Thursday, June 17, 2010

We're a Military Family

My dad was in the Army . . . Special Forces . . . where he was wounded four times, shot down three times, and awarded the Silver Star.

Like my dear old Dad, I joined the Army as a teenager. My brother joined the Army the same way. Another brother spent four years in the Navy.

Four of my sons were in the military. One was a teenaged combat engineer sent to Iraq in the spring of 2003, just as that war got started. Lots of tears the morning we dropped him off, not knowing if we'd ever see him again. Another son volunteered for the Army and served in an Intelligence Company.

Another son volunteered for the Infantry and spent four years in the famed Stryker Brigade. He was in combat in Iraq, nearly constantly, for a year. He fought in Fallujah, Samarrah, Tal Afar, Mosul and a dozen other places. His wife and children paid the price of families who stay behind and wonder about the safety of their soldier.

Another son was a flight navigator on a spy plane in the Air Force. He spent so much time away from home, flying over Korea and the Middle East, that his poor wife and young son wondered whether the Air Force would really be as 'family friendly' as they thought. He got out of the Air Force as a Captain, after 8 years.

I love and support the men and women who make the effort to join the military.

However, I want to comment about the bureaucracy that places them in harm's way.

Stop sending America's sons and daughters to war unless you really need them there. If you want them to show up in these dangerous zones, don't shackle them with Rules of Engagement that place their lives in a lower priority than the bad guys.

Don't send them at all, unless there's an absolute need to destroy evil. Violence against humanity must be viewed as either 0% necessary, or 100% necessary.

You can't wage war if it's only 95% necessary.

You can't wage war without killing innocent people.

You can't wage war without destroying homes, cities and places of worship.

Stop spilling our American blood, and the blood of others, unless it's 100% necessary.

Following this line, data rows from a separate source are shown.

Relaxed structures: TaVIr6Al4

A uniaxial stress strained TaVIr6Al4 along [001]. Positive strain is tensile. The atoms and the rest of the lattice relaxed, so that the only stress is the imposed one.

TaVIr6Al4 (I4/mmm), relaxed in PBEsol (our DFT code):
{"group": "I4/mmm", "cell": {"a": 4.073, "c": 19.926}, "sites": [["Al", "4e", 0, 0, 0.1704], ["Al", "4e", 0, 0, 0.329], ["Ir", "4d", 0, 0.5, 0.25], ["Ir", "8g", 0, 0.5, 0.0918], ["Ta", "2b", 0, 0, 0.5], ["V", "2a", 0, 0, 0]]}

TaVIr6Al4 (I4/mmm), relaxed in rMS-RPBEl (VASP):
{"group": "I4/mmm", "cell": {"a": 4.085, "c": 19.965}, "sites": [["Al", "4e", 0, 0, 0.1705], ["Al", "4e", 0, 0, 0.329], ["Ir", "4d", 0, 0.5, 0.25], ["Ir", "8g", 0, 0.5, 0.0918], ["Ta", "2b", 0, 0, 0.5], ["V", "2a", 0, 0, 0]]}

TaVIr6Al4 (I4/mmm), relaxed in vdW-DF-C09 (SIESTA):
{"group": "I4/mmm", "cell": {"a": 4.089, "c": 20.03}, "sites": [["Al", "4e", 0, 0, 0.1702], ["Al", "4e", 0, 0, 0.3292], ["Ir", "4d", 0, 0.5, 0.25], ["Ir", "8g", 0, 0.5, 0.091], ["Ta", "2b", 0, 0, 0.5], ["V", "2a", 0, 0, 0]]}

TaVIr6Al4 (I4/mmm), -1.2% uniaxial strain along [001], relaxed in PBEsol (our DFT code):
{"group": "I4/mmm", "cell": {"a": 4.089, "c": 19.687}, "sites": [["Al", "4e", 0, 0, 0.1705], ["Al", "4e", 0, 0, 0.3289], ["Ir", "4d", 0, 0.5, 0.25], ["Ir", "8g", 0, 0.5, 0.0922], ["Ta", "2b", 0, 0, 0.5], ["V", "2a", 0, 0, 0]]}

TaVIr6Al4 (I4/mmm), -1.2% uniaxial strain along [001], relaxed in rMS-RPBEl (VASP):
{"group": "I4/mmm", "cell": {"a": 4.101, "c": 19.725}, "sites": [["Al", "4e", 0, 0, 0.1706], ["Al", "4e", 0, 0, 0.3289], ["Ir", "4d", 0, 0.5, 0.25], ["Ir", "8g", 0, 0.5, 0.0921], ["Ta", "2b", 0, 0, 0.5], ["V", "2a", 0, 0, 0]]}

TaVIr6Al4 (I4/mmm), -1.2% uniaxial strain along [001], relaxed in r2SCAN (our DFT code):
{"group": "I4/mmm", "cell": {"a": 4.104, "c": 19.687}, "sites": [["Al", "4e", 0, 0, 0.1706], ["Al", "4e", 0, 0, 0.3287], ["Ir", "4d", 0, 0.5, 0.25], ["Ir", "8g", 0, 0.5, 0.0928], ["Ta", "2b", 0, 0, 0.5], ["V", "2a", 0, 0, 0]]}

TaVIr6Al4 (I4/mmm), +1.2% uniaxial strain along [001], relaxed in PBEsol (our DFT code):
{"group": "I4/mmm", "cell": {"a": 4.057, "c": 20.165}, "sites": [["Al", "4e", 0, 0, 0.1703], ["Al", "4e", 0, 0, 0.3291], ["Ir", "4d", 0, 0.5, 0.25], ["Ir", "8g", 0, 0.5, 0.0914], ["Ta", "2b", 0, 0, 0.5], ["V", "2a", 0, 0, 0]]}

TaVIr6Al4 (I4/mmm), +1.2% uniaxial strain along [001], relaxed in rMS-RPBEl (VASP):
{"group": "I4/mmm", "cell": {"a": 4.069, "c": 20.205}, "sites": [["Al", "4e", 0, 0, 0.1704], ["Al", "4e", 0, 0, 0.3291], ["Ir", "4d", 0, 0.5, 0.25], ["Ir", "8g", 0, 0.5, 0.0915], ["Ta", "2b", 0, 0, 0.5], ["V", "2a", 0, 0, 0]]}

TaVIr6Al4 (I4/mmm), +1.2% uniaxial strain along [001], relaxed in r2SCAN (our DFT code):
{"group": "I4/mmm", "cell": {"a": 4.073, "c": 20.165}, "sites": [["Al", "4e", 0, 0, 0.1705], ["Al", "4e", 0, 0, 0.329], ["Ir", "4d", 0, 0.5, 0.25], ["Ir", "8g", 0, 0.5, 0.0923], ["Ta", "2b", 0, 0, 0.5], ["V", "2a", 0, 0, 0]]}

TaVIr6Al4 (I4/mmm), +2.4% uniaxial strain along [001], relaxed in PBEsol (our DFT code):
{"group": "I4/mmm", "cell": {"a": 4.043, "c": 20.405}, "sites": [["Al", "4e", 0, 0, 0.1703], ["Al", "4e", 0, 0, 0.3292], ["Ir", "4d", 0, 0.5, 0.25], ["Ir", "8g", 0, 0.5, 0.091], ["Ta", "2b", 0, 0, 0.5], ["V", "2a", 0, 0, 0]]}

TaVIr6Al4 (I4/mmm), +2.4% uniaxial strain along [001], relaxed in rMS-RPBEl (VASP):
{"group": "I4/mmm", "cell": {"a": 4.055, "c": 20.444}, "sites": [["Al", "4e", 0, 0, 0.1704], ["Al", "4e", 0, 0, 0.3292], ["Ir", "4d", 0, 0.5, 0.25], ["Ir", "8g", 0, 0.5, 0.091], ["Ta", "2b", 0, 0, 0.5], ["V", "2a", 0, 0, 0]]}

TaVIr6Al4 (I4/mmm), +2.4% uniaxial strain along [001], relaxed in r2SCAN (our DFT code):
{"group": "I4/mmm", "cell": {"a": 4.059, "c": 20.404}, "sites": [["Al", "4e", 0, 0, 0.1704], ["Al", "4e", 0, 0, 0.3291], ["Ir", "4d", 0, 0.5, 0.25], ["Ir", "8g", 0, 0.5, 0.0919], ["Ta", "2b", 0, 0, 0.5], ["V", "2a", 0, 0, 0]]}

TaVIr6Al4 (I4/mmm), +2.4% uniaxial strain along [001], relaxed in HSE06 (our DFT code):
{"group": "I4/mmm", "cell": {"a": 4.048, "c": 20.378}, "sites": [["Al", "4e", 0, 0, 0.1704], ["Al", "4e", 0, 0, 0.3292], ["Ir", "4d", 0, 0.5, 0.25], ["Ir", "8g", 0, 0.5, 0.0927], ["Ta", "2b", 0, 0, 0.5], ["V", "2a", 0, 0, 0]]}

TaVIr6Al4 (I4/mmm), +2.4% uniaxial strain along [001], relaxed in vdW-DF-C09 (SIESTA):
{"group": "I4/mmm", "cell": {"a": 4.059, "c": 20.512}, "sites": [["Al", "4e", 0, 0, 0.1701], ["Al", "4e", 0, 0, 0.3295], ["Ir", "4d", 0, 0.5, 0.25], ["Ir", "8g", 0, 0.5, 0.0902], ["Ta", "2b", 0, 0, 0.5], ["V", "2a", 0, 0, 0]]}

TaVIr6Al4 (I4/mmm), +2.4% uniaxial strain along [001], other dimensions held, relaxed in PBEsol (our DFT code):
{"group": "I4/mmm", "cell": {"a": 4.073, "c": 20.405}, "sites": [["Al", "4e", 0, 0, 0.1702], ["Al", "4e", 0, 0, 0.3292], ["Ir", "4d", 0, 0.5, 0.25], ["Ir", "8g", 0, 0.5, 0.091], ["Ta", "2b", 0, 0, 0.5], ["V", "2a", 0, 0, 0]]}

TaVIr6Al4 (I4/mmm), +2.4% uniaxial strain along [001], other dimensions held, relaxed in rMS-RPBEl (VASP):
{"group": "I4/mmm", "cell": {"a": 4.085, "c": 20.444}, "sites": [["Al", "4e", 0, 0, 0.1704], ["Al", "4e", 0, 0, 0.3292], ["Ir", "4d", 0, 0.5, 0.25], ["Ir", "8g", 0, 0.5, 0.0911], ["Ta", "2b", 0, 0, 0.5], ["V", "2a", 0, 0, 0]]}

TaVIr6Al4 (I4/mmm), +2.4% uniaxial strain along [001], other dimensions held, relaxed in r2SCAN (our DFT code):
{"group": "I4/mmm", "cell": {"a": 4.088, "c": 20.404}, "sites": [["Al", "4e", 0, 0, 0.1704], ["Al", "4e", 0, 0, 0.329], ["Ir", "4d", 0, 0.5, 0.25], ["Ir", "8g", 0, 0.5, 0.0919], ["Ta", "2b", 0, 0, 0.5], ["V", "2a", 0, 0, 0]]}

It's my opinion, that the Americans dying in Iraq and Afghanistan, are dying in vain. Why? Because rather than sending them to DESTROY THE BAD GUYS AT ALL COSTS, and come home, we're sending them to limited engagements, shackled by rules, in a war that could be WON, but is instead allowed to drag on and on.

We could never have defeated the Nazi's or the Japanese Empire by fighting this way.

America's treasure and her blood must be more highly valued than this.

Destroy the bad guys or bring the troops home.